- WHAT IS NEEDED
What you give back should be exactly the opening lines of the data, ending with the line that contains "We ran DD-r2SCANH" and including it.

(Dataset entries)
--- START ---

Calculated properties

We ran HSE06 on PdZr2O5 (space group Cmmm) and found that its calculated Eg is 2.16 eV.
When Sc3CNF2 (space group R3m) is calculated with r2SCAN+rVV10, the net spin moment is 0.00 μB per atom.
When GdPtCu2Zn2 (space group Amm2) is calculated with r2SCAN+rVV10, the ΔHf is -0.50 eV atom⁻¹.
We ran r²SCAN on double perovskite Sr2InOsO6 and found that its degree of spin polarisation of a current flowing in the best direction is 0.0 %, its max. AM spin splitting is 0.00 eV, its mean altermagnetic band splitting is 0.000 eV and its energy gain of the most stable altermagnetic configuration over the lowest non-altermagnetic one is -1.8 meV per magnetic atom.
When LiSrSF (space group P4/nmm) is calculated with HSE06, the net spin moment is 0.00 μB per atom.
In experiments on Ba3MgNb2O9 (P-3m1), the volume is 13.65 Å³/atom (diffraction). We ran r²SCAN on Ba3MgNb2O9 (space group P-3m1) and found that its volume per atom is 13.7 A^3/atom.
As measured, MoO3 (Pnma) has an electronic permittivity of 5.31. When MoO3 (space group P4/nmm) is calculated with r²SCAN, the electronic part of the relative permittivity at the r²SCAN level is 7.15.
We ran r²SCAN on Li2ZnO2 (space group Pbcn) and found that its calculated Eg is 3.22 eV.
When Lu2CCl2 (space group R-3m) is calculated with HSE06, the calculated minimum direct band gap is 1.85 eV.
We ran DD-r2SCANH with spin-orbit coupling on Li3Ga3(BO3)4 (space group I-43d) and found that its calculated Eg is 8.49 eV.
When Tl3ZnBr5 (space group I4/mcm) is calculated with DD-RSH-CAM with spin-orbit coupling, the calculated Eg is 4.07 eV.
We ran r2SCAN+rVV10 on TlTaNiS3 (space group Cmcm) and found that its volume per atom is 19.2 A^3/atom.
When Ba2HOCl (space group Cmme) is calculated with r2SCAN+rVV10, the D_calc is 4.46 g/cc, the E_hull (compound itself excluded from the hull) is 41 meV/atom and the atomization energy per atom is 4.43 eV atom⁻¹.
We ran r²SCAN on Mn3Co3Sb2 (space group R-3m) and found that its calculated Eg is 0.00 eV.
We ran PBE on TiNiB2 (space group Pnma) and found that its bulk modulus B is 237 GPa.
When RbTl2SbF6 (space group P1) is calculated with r2SCAN+rVV10, the D_calc is 6.14 g/cc, the E_hull (compound itself excluded from the hull) is 45 meV/atom and the atomization energy per atom is 3.75 eV atom⁻¹.
We ran r2SCAN+rVV10 on NaRh2GaP (space group Cmcm) and found that its volume per atom is 16.3 A^3/atom.
When hexagonal Laves phase LaOs2 is calculated with r²SCAN, the ΔHf is -0.06 eV atom⁻¹.
We ran r²SCAN on RbCuH2 (space group Fd-3m) and found that its D_calc is 4.29 g/cc, its E_hull (compound itself excluded from the hull) is 58 meV/atom and its atomization energy per atom is 2.46 eV atom⁻¹.
When Na2PtH2 (space group I4/mmm) is calculated with r²SCAN, the volume per atom is 14.2 A^3/atom.
We ran HSE06 with spin-orbit coupling on CuNbS2 (space group P-6m2) and found that its calculated Eg is 0.30 eV.
In experiments on Rb2NaMoF6 (elpasolite, Fm-3m), the density is 4.13 g/cm³ (powder). We ran r2SCAN+U on Rb2NaMoF6 (space group P4/mmm) and found that its D_calc is 4.15 g/cc and its E_hull (compound itself excluded from the hull) is 66 meV/atom.
We ran r²SCAN on Li2ZnTiO4 (space group Pc) and found that its D_calc is 3.57 g/cc and its atomization energy per atom is 5.12 eV atom⁻¹.
When cubic perovskite TlMnCl3 (space group Pm-3m) is calculated with r²SCAN, the net spin moment is 0.00 μB per atom.
When Li3CrH4O (space group Cm) is calculated with r²SCAN, the D_calc is 1.99 g/cc and the atomization energy per atom is 3.05 eV atom⁻¹.
When Tl2Pb3Se4 (space group P-3m1) is calculated with r2SCAN+rVV10, the volume per atom is 29.7 A^3/atom.
We ran HSE06 on Rb7I5 (space group R3m) and found that its calculated Eg is 0.41 eV.
When CaWMoO7 (space group P-1) is calculated with r²SCAN, the shear modulus is 44 GPa and the Young's modulus is 113 GPa.
Experiment gives CaZn2N2 (P-3m1) a band gap of 1.92 eV (trigonal, isostructural to CaMg2N2, ceramic, 300 K, photoluminescence). We ran HSE06 on CaZn2N2 (space group P-3m1) and found that its calculated Eg is 1.86 eV.
When MgIrGe (space group P4/nmm) is calculated with r²SCAN, the ΔHf is -0.47 eV atom⁻¹.
When RbGdS2 (space group R-3m) is calculated with PBE, the net spin moment is 0.00 μB per atom.
When TcCo2RhP2 (space group Pmn21) is calculated with r2SCAN+rVV10, the volume per atom is 11.6 A^3/atom.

Calculated properties

We ran N12-SX on cubic FrCsAgTlCl6 in F-43m, No. 216 and found that its calculated smallest direct gap is 0.534 eV.
We ran r2SCAN+rVV10 on CuPt-ordered In0.5Al0.5P in R3m, No. 160 and found that its volume is 22.8 Å³ per atom.
When tetragonal PbSe2 (lead diselenide) in I4/mcm, No. 140 is calculated with LDA, the lowest optical phonon at the zone centre (negative if imaginary) is -50.30 cm⁻¹.
When monoclinic Ta2Ru2NiCo3 in C2/m, No. 12 is calculated with PBEsol, the energy of formation is -0.23 eV per atom.
We ran HSE06 on orthorhombic SrO2 (strontium peroxide) in Immm, No. 71 and found that its calculated smallest direct gap is 4.426 eV.
We ran PBEsol on ZrTiZn4 in F-43m (+2.25% biaxial strain in the (001) plane) and found that its net moment is 0.34 μB per atom.
We ran r2SCAN on rutile SnO2 in P42/mnm (+1.5% biaxial strain in the (100) plane) and found that its lowest optical phonon at the zone centre (negative if imaginary) is 129.6 cm⁻¹.
We ran PBEsol on tetragonal Al3BN2P2 in P-4m2, No. 115 (under an applied pressure of 12 GPa) and found that its volume is 12.0 Å³ per atom.
We ran r2SCAN on tetragonal AgCu8 in I4/mmm, No. 139 (+1.6% biaxial strain parallel to (001)) (remark: without LO-TO splitting) and found that its top optical phonon is 249 cm⁻¹.
When tetragonal Ga7PSb6 in I-4m2, No. 119 is calculated with LDA, the energy of formation is -0.16 eV per atom.
When monoclinic Ag2Ga2SeSTe2 in C2, No. 5 (+1% biaxial strain in (001), no Poisson relaxation) is calculated with HSE06, the calculated smallest direct gap is 1.363 eV, the energy relative to the unstrained cell is 1.825 meV/atom and the mean in-plane stress, positive in tension is 1.060 GPa.
We ran HSE06 on cubic ordered ZnTe0.25Se0.75 in P-43m, No. 215 (remark: doubtful: it includes the strain energy of another functional's geometry) and found that its energy of mixing from ZnTe and ZnSe in the F-43m structure is 18.73 meV/atom.
When orthorhombic Y2WN4 in Fddd, No. 70 is calculated with DSH, the calculated smallest direct gap is 2.621 eV.
We ran MACE-MPA-0 (machine-learned potential) on tetragonal MgHf2Ti in P4/mmm, No. 123 and found that its elastic constant C44 is 67.22 GPa, its Poisson's ratio (Hill average) is 0.311, its longitudinal speed of sound in a polycrystal is 4.125 km/s, its transverse speed of sound in a polycrystal is 2.163 km/s and its elastic Debye temperature is 261.1 K.
We ran G0W0+BSE on orthorhombic BaSr5Si2O10 in Fmm2, No. 42 (-3.6% biaxial strain in (001), no Poisson relaxation) and found that its binding energy of the lowest direct exciton is 0.720 eV and its refractive index at 589 nm with excitons is 1.898.
When rhombohedral InGaAl2O6 in R-3, No. 148 is calculated with r2SCAN+D3(BJ), the energy of formation is -2.53 eV per atom.
When orthorhombic TiNi2 in Cmcm, No. 63 is calculated with r2SCAN+rVV10 (remark: doubtful: the average over energy may be far from the value at the Fermi level itself, and can even change the other way), the density of states within about 0.2 eV of the Fermi level is 0.853 states/eV per atom.
We ran r2SCAN+rVV10 on monoclinic Y2CoGa3 in Cm, No. 8 and found that its energy of formation is -0.59 eV per atom.
We ran PBEsol on tetragonal V5RhSi2 in P-4m2, No. 115 and found that its elastic constant C33 is 457.6 GPa, its elastic constant C44 is 117.5 GPa, its Poisson's ratio (Hill average) is 0.261, its longitudinal speed of sound in a polycrystal is 7.590 km/s, its transverse speed of sound in a polycrystal is 4.318 km/s and its elastic Debye temperature is 614.9 K.
When rhombohedral MgSbO3 in R-3, No. 148 is calculated with r2SCAN, the energy of formation is -1.95 eV per atom.
When cubic V6RuCo in Pm-3, No. 200 is calculated with HISS, the density of states within about 0.2 eV of the Fermi level is 0.488 states/eV per atom.
We ran rVV10 on monoclinic SnGe7As8Se8 in P2, No. 3 and found that its shear modulus (Hill average) is 13.80 GPa, its Young's modulus (Hill average) is 35.50 GPa, its highest zone-centre vibration of the computed cell is 290.3 cm⁻¹, its energy of mixing from GeAsSe and SnAsSe in the Pnna structure is 3.049 meV/atom and its Poisson's ratio (Hill average) is 0.286.
We ran HSE06 on tetragonal ScHfGa6 in P4/mmm, No. 123 and found that its volume is 17.1 Å³ per atom.
When orthorhombic InAlB2As4 in Pmm2, No. 25 is calculated with AM05, the volume is 19.4 Å³ per atom.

Computed values

According to DFT-PBEsol, orthorhombic Co2MoVSi2 [Pmn2_1, No. 31] (+1.5% biaxial strain in the (001) plane) (remark: doubtful) has a total energy per atom referenced to zero strain of 7.135 meV per atom.

According to PBE0, monoclinic Ge8S3Se2Te3 [C2/m, No. 12] (at 6 GPa) has a calculated band gap of 0.2 eV.

As measured, HfSiO4 (I41/amd) has a volume of 10.73 Å³/atom (diffraction). At the DFT-PBE level, cubic HfSiO4 [F-43m, No. 216] shows a cell volume per atom of 23 A^3/atom.

At the DFT-PBEsol level, cubic SnZrPb2O6 [Fm-3m, No. 225] shows a cell volume per atom of 14 A^3/atom.

At the PET-OMat-S+D3(BJ) (machine-learned potential) level, gamma-In2S3 (+2% biaxial strain in the (0001) plane) shows a total energy per atom referenced to zero strain of 7.430 meV per atom and an avg. in-plane stress (+ = tension) of 2.579 GPa.

At the PET-OMAD-S (machine-learned potential) level, orthorhombic Al2InAs3 [Imm2, No. 44] shows a cell volume per atom of 25 A^3/atom.

According to DFT-PBEsol, a 2D sheet of ZrS2 (on the lattice of SnS2) has an ionization potential (IP) of 6.4 eV.

At the DFT-PBEsol level, rhombohedral LuKS2 [R-3m, No. 166] (-3% biaxial strain in the (10-10) plane) shows a static ε_r of 12.

In experiments on unstrained OsHf (Pm-3m), the volume is 16.99 Å³/atom (diffraction). At the MACE-MPA-0 (machine-learned potential) level, B2 OsHf (-2% biaxial strain in the (111) plane) shows a cell volume per atom of 17 A^3/atom.

In the lab, unstrained SnO2 (P42/mnm) shows a volume of 11.92 Å³/atom (diffraction). According to rigid-ion Morse (force field), tetragonal rutile SnO2 (+2% uniaxial strain along [100]) has a cell volume per atom of 12 A^3/atom.

According to DFT (r2SCAN), trigonal WTiC [P3m1, No. 156] (at 2.5 GPa) has a cell volume per atom of 12 A^3/atom.

According to DFT-PBEsol, hexagonal AlScCu2O4 [P-6m2, No. 187] (-1.5% biaxial strain in the (11-20) plane) has a lattice parameter a of 3.004 Å, a lattice parameter c of 22.39 Å, a crystallographic density D_x of 4.926 g/cc, a nearest-neighbor distance averaged over all atoms of 1.856 Å, a shortest bond length from Sc to its first coordination sphere of 2.044 Å and a longest Sc–X distance (X = first-shell neighbor) of 2.055 Å.

According to MACE-MPA-0 (machine-learned potential), trigonal SnSi11 [P3m1, No. 156] has a bulk elastic modulus of 80 GPa.

At the PET-OMat-S+D3(BJ) (machine-learned potential) level, ε-InSe shows a cell volume per atom of 29 A^3/atom.

At the DFT-PBEsol level, hexagonal AlRu [P-6m2, No. 187] (on the lattice of RuIr) shows an electronic DOS in a window of about ±0.2 eV centered on the Fermi energy of 0.810 states/eV per atom.

At the DFT-PBEsol level, trigonal ScGa2InN4 [P3m1, No. 156] shows a cell volume per atom of 13 A^3/atom.

At the DFT-PBE level, rhombohedral AlGaP2 [R3m, No. 160] (remark: without LO-TO splitting) shows an ω_max(Γ) of 426 cm⁻¹.

At the DFT (r2SCAN) level, monoclinic VLuCa2O6 [P2_1/c, No. 14] shows a total magnetic moment per atom of 0.0 μB/atom.

According to DFT-PBEsol, C14 ZrMn2 [P63/mmc] (-0.75% uniaxial strain along [11-20]) has a mean lateral strain ε_lat of 0.313 %.

According to DFT-PBEsol, rhombohedral PbAlRh4Zr2 [R-3m, No. 166] has a cell volume per atom of 16 A^3/atom.

At the DFT-PBE level, β-Ti (remark: doubtful: the cell is unstable against strain in DFT) shows a stiffness matrix element C11 of 91.89 GPa, a stiffness matrix element C12 of 113.5 GPa and a stiffness matrix element C44 of 40.58 GPa.

At the DFT-PBE level, triclinic Al2GaInN4 [P1, No. 1] shows an energy relative to the ordered I-4 structure of 5.819 meV per atom.

According to DFT-PBEsol, LiSbS2 [R-3m] has a crystallographic density D_x of 4.053 g/cc, a nearest-neighbor distance averaged over all atoms of 2.686 Å, a lattice parameter a of 3.845 Å, a lattice parameter c of 18.50 Å and a Li-site bond length averaged over the 6 nearest neighbours of 2.669 Å.

According to DFT-PBE, PbTiO2S [Pmm2] (at 3 GPa) has a cell volume per atom of 16 A^3/atom.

Simulation summary

Q: What does r2SCAN meta-GGA give for Ga2Se2Te (space group I41md) (-3% uniaxial strain along [001]) (remark: without LO-TO splitting)?
A: The top zone-centre optical mode is 287 cm^-1.

Task: estimate the DFT-LDA result for Sc2In3AlN6 (space group Cmmm) (remark: doubtful).
Answer: electron band mass 0.16 m_e

Q: What does HSE06 hybrid DFT give for In3Al2N5 (space group R3m)?
A: The computed energy band gap is 1.3 eV.
In experiments on Al0.40In0.60N (alloy, P63mc), the optical gap is 2.3 eV (film, 298 K, apparent gap, high residual carrier concentration, optical transmittance).

Task: estimate the MACE-MPA-0 (machine-learned potential) result for TiW4 (space group I4/m).
Answer: Hill shear modulus 116.8 GPa, VRH Young's modulus 309.4 GPa, C11 452.1 GPa, C12 221.8 GPa, C13 197.6 GPa and C33 503.2 GPa

Q: What does DFT (PBEsol) give for Mg3HfZr2Ir3Al3 (space group Imm2)?
A: The formation enthalpy is -0.6 eV per atom.

Q: What does DFT (PBEsol) give for CsNO3 (space group Pmmn) (remark: without LO-TO splitting)?
A: The top zone-centre optical mode is 1389 cm^-1.

Task: estimate the r2SCAN meta-GGA result for Ti3Zn2Cd (space group Cmmm) (keeping the Ti3Zn2Ga lattice).
Answer: lowest zone-center optical phonon frequency (negative if imaginary) 124.3 cm^-1

Q: What does PET-OMat-S (machine-learned potential) give for Ge5C3 (space group Cm) ((001) biaxial strain, ε = +2%) (remark: without LO-TO splitting)?
A: The top zone-centre optical mode is 868 cm^-1.

Q: What does HISS give for IrNiSn4 (space group P4/mmm) (keeping the CoNiSn4 lattice)?
A: The computed energy band gap is 0.0 eV.

Q: What does TASK give for Ag2InGaSe4 (space group I-42m)?
A: The electron band mass is 0.12 m_e.

Task: estimate the WC+SOC result for Cs2PdS2 (space group Immm).
Answer: computed smallest direct gap 1.379 eV

Task: estimate the HSE06 hybrid DFT result for Li5VO5 (space group C2/m) (keeping the Li5NbO5 lattice).
Answer: computed smallest direct gap 3.092 eV

Q: What does DFT (PBEsol) give for Ti2TaAl3 (space group P2/m)?
A: The room-temperature resistivity is 22 micro-ohm cm.

Q: What does r²SCAN0 give for Ga4B2PSb5 (space group P3m1) (remark: doubtful)?
A: The computed smallest direct gap is 1.035 eV.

--- END ---

- TASK SOLUTION
Calculated properties

We ran HSE06 on PdZr2O5 (space group Cmmm) and found that its calculated Eg is 2.16 eV.
When Sc3CNF2 (space group R3m) is calculated with r2SCAN+rVV10, the net spin moment is 0.00 μB per atom.
When GdPtCu2Zn2 (space group Amm2) is calculated with r2SCAN+rVV10, the ΔHf is -0.50 eV atom⁻¹.
We ran r²SCAN on double perovskite Sr2InOsO6 and found that its degree of spin polarisation of a current flowing in the best direction is 0.0 %, its max. AM spin splitting is 0.00 eV, its mean altermagnetic band splitting is 0.000 eV and its energy gain of the most stable altermagnetic configuration over the lowest non-altermagnetic one is -1.8 meV per magnetic atom.
When LiSrSF (space group P4/nmm) is calculated with HSE06, the net spin moment is 0.00 μB per atom.
In experiments on Ba3MgNb2O9 (P-3m1), the volume is 13.65 Å³/atom (diffraction). We ran r²SCAN on Ba3MgNb2O9 (space group P-3m1) and found that its volume per atom is 13.7 A^3/atom.
As measured, MoO3 (Pnma) has an electronic permittivity of 5.31. When MoO3 (space group P4/nmm) is calculated with r²SCAN, the electronic part of the relative permittivity at the r²SCAN level is 7.15.
We ran r²SCAN on Li2ZnO2 (space group Pbcn) and found that its calculated Eg is 3.22 eV.
When Lu2CCl2 (space group R-3m) is calculated with HSE06, the calculated minimum direct band gap is 1.85 eV.
We ran DD-r2SCANH with spin-orbit coupling on Li3Ga3(BO3)4 (space group I-43d) and found that its calculated Eg is 8.49 eV.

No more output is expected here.